What is needed:
All the records below must be returned exactly as they stand.
---*---
DFT results

When ordered Ba0.75Sr0.25BrI in I4mm, #107 is calculated with PBEsol, the incompressibility is 27 GPa.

Ga2SbAs [#156] / DFT (PBE) / lattice constant a 4.227 Å / lattice constant c 6.966 Å / density 5.179 g/cm³ / mean distance to the nearest neighbour 2.553 Å
Pd3Ni3GeSi2 [P-6] / DFT (PBEsol) / lattice constant a 6.147 Å / lattice constant c 3.465 Å / density 9.142 g/cm³ / mean distance to the nearest neighbour 2.367 Å / shortest distance from Ni to its first shell of neighbours 2.317 Å / longest distance from Ni to its first shell of neighbours 2.348 Å
Mn2Rb2Ge2O7 [#162] / PBE+U / lattice constant a 5.470 Å / lattice constant c 7.059 Å
MoReO5 [#9], under biaxial strain of +1% in the (100) plane / DFT (PBE) / lattice constant a 12.69 Å / lattice constant b 4.916 Å / lattice constant c 5.512 Å / density 7.138 g/cm³ / mean distance to the nearest neighbour 1.899 Å / shortest distance from Re to its first shell of neighbours 1.861 Å
AlGa3O6 [#8], under biaxial strain of -1.5% in the (001) plane / DFT (PBEsol) / lattice constant a 11.97 Å / lattice constant b 2.962 Å / lattice constant c 5.832 Å / density 5.495 g/cm³ / mean distance to the nearest neighbour 1.850 Å / shortest distance from O to its first shell of neighbours 1.829 Å
TiZr3O8 [#115] / DFT (PBEsol) / lattice constant a 3.537 Å / lattice constant c 10.32 Å / density 5.781 g/cm³ / mean distance to the nearest neighbour 2.031 Å
CdHgSe2 [#156] / DFT (PBE) / lattice constant a 4.405 Å / lattice constant c 7.193 Å / density 6.468 g/cm³ / mean distance to the nearest neighbour 2.692 Å / shortest distance from Cd to its first shell of neighbours 2.685 Å / longest distance from Cd to its first shell of neighbours 2.691 Å
Cu4PtPdCo2 [#99] / DFT (PBE) / lattice constant a 2.683 Å / lattice constant c 14.13 Å / density 10.99 g/cm³ / mean distance to the nearest neighbour 2.555 Å / shortest distance from Pd to its first shell of neighbours 2.613 Å / longest distance from Pd to its first shell of neighbours 2.683 Å
NiIrPt2Si4 [#6], -1.5% uniaxial deformation along [001] / DFT (PBE) / lattice constant a 5.463 Å / lattice constant b 3.551 Å / lattice constant c 5.910 Å / density 10.91 g/cm³ / mean distance to the nearest neighbour 2.391 Å / shortest distance from Ni to its first shell of neighbours 2.365 Å
ZrAs2 [#62], under biaxial strain of +3% in the (100) plane / DFT (PBE) / lattice constant a 6.715 Å / lattice constant b 3.830 Å / lattice constant c 9.400 Å / density 6.624 g/cm³ / mean distance to the nearest neighbour 2.779 Å / shortest distance from As to its first shell of neighbours 2.638 Å; vs lab value: ZrAs2 (Pnma): a = 6.801, b = 3.689, c = 9.027 Å (diffraction, on the paper's own axes)
NiCoSi4 [#12], -1.5% uniaxial deformation along [001] / DFT (PBE) / lattice constant a 12.71 Å / lattice constant b 3.832 Å / lattice constant c 6.511 Å / density 4.899 g/cm³ / mean distance to the nearest neighbour 2.312 Å / shortest distance from Si to its first shell of neighbours 2.292 Å
Ge2BiSbTe5 [#160], under 3 GPa pressure / rev-vdW-DF2 / lattice constant a 4.174 Å / lattice constant c 52.02 Å / density 7.072 g/cm³ / mean distance to the nearest neighbour 2.940 Å / shortest distance from Ge to its first shell of neighbours 2.805 Å / longest distance from Ge to its first shell of neighbours 2.812 Å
---*---
Answer:
DFT results

When ordered Ba0.75Sr0.25BrI in I4mm, #107 is calculated with PBEsol, the incompressibility is 27 GPa.

Ga2SbAs [#156] / DFT (PBE) / lattice constant a 4.227 Å / lattice constant c 6.966 Å / density 5.179 g/cm³ / mean distance to the nearest neighbour 2.553 Å
Pd3Ni3GeSi2 [P-6] / DFT (PBEsol) / lattice constant a 6.147 Å / lattice constant c 3.465 Å / density 9.142 g/cm³ / mean distance to the nearest neighbour 2.367 Å / shortest distance from Ni to its first shell of neighbours 2.317 Å / longest distance from Ni to its first shell of neighbours 2.348 Å
Mn2Rb2Ge2O7 [#162] / PBE+U / lattice constant a 5.470 Å / lattice constant c 7.059 Å
MoReO5 [#9], under biaxial strain of +1% in the (100) plane / DFT (PBE) / lattice constant a 12.69 Å / lattice constant b 4.916 Å / lattice constant c 5.512 Å / density 7.138 g/cm³ / mean distance to the nearest neighbour 1.899 Å / shortest distance from Re to its first shell of neighbours 1.861 Å
AlGa3O6 [#8], under biaxial strain of -1.5% in the (001) plane / DFT (PBEsol) / lattice constant a 11.97 Å / lattice constant b 2.962 Å / lattice constant c 5.832 Å / density 5.495 g/cm³ / mean distance to the nearest neighbour 1.850 Å / shortest distance from O to its first shell of neighbours 1.829 Å
TiZr3O8 [#115] / DFT (PBEsol) / lattice constant a 3.537 Å / lattice constant c 10.32 Å / density 5.781 g/cm³ / mean distance to the nearest neighbour 2.031 Å
CdHgSe2 [#156] / DFT (PBE) / lattice constant a 4.405 Å / lattice constant c 7.193 Å / density 6.468 g/cm³ / mean distance to the nearest neighbour 2.692 Å / shortest distance from Cd to its first shell of neighbours 2.685 Å / longest distance from Cd to its first shell of neighbours 2.691 Å
Cu4PtPdCo2 [#99] / DFT (PBE) / lattice constant a 2.683 Å / lattice constant c 14.13 Å / density 10.99 g/cm³ / mean distance to the nearest neighbour 2.555 Å / shortest distance from Pd to its first shell of neighbours 2.613 Å / longest distance from Pd to its first shell of neighbours 2.683 Å
NiIrPt2Si4 [#6], -1.5% uniaxial deformation along [001] / DFT (PBE) / lattice constant a 5.463 Å / lattice constant b 3.551 Å / lattice constant c 5.910 Å / density 10.91 g/cm³ / mean distance to the nearest neighbour 2.391 Å / shortest distance from Ni to its first shell of neighbours 2.365 Å
ZrAs2 [#62], under biaxial strain of +3% in the (100) plane / DFT (PBE) / lattice constant a 6.715 Å / lattice constant b 3.830 Å / lattice constant c 9.400 Å / density 6.624 g/cm³ / mean distance to the nearest neighbour 2.779 Å / shortest distance from As to its first shell of neighbours 2.638 Å; vs lab value: ZrAs2 (Pnma): a = 6.801, b = 3.689, c = 9.027 Å (diffraction, on the paper's own axes)
NiCoSi4 [#12], -1.5% uniaxial deformation along [001] / DFT (PBE) / lattice constant a 12.71 Å / lattice constant b 3.832 Å / lattice constant c 6.511 Å / density 4.899 g/cm³ / mean distance to the nearest neighbour 2.312 Å / shortest distance from Si to its first shell of neighbours 2.292 Å
Ge2BiSbTe5 [#160], under 3 GPa pressure / rev-vdW-DF2 / lattice constant a 4.174 Å / lattice constant c 52.02 Å / density 7.072 g/cm³ / mean distance to the nearest neighbour 2.940 Å / shortest distance from Ge to its first shell of neighbours 2.805 Å / longest distance from Ge to its first shell of neighbours 2.812 Å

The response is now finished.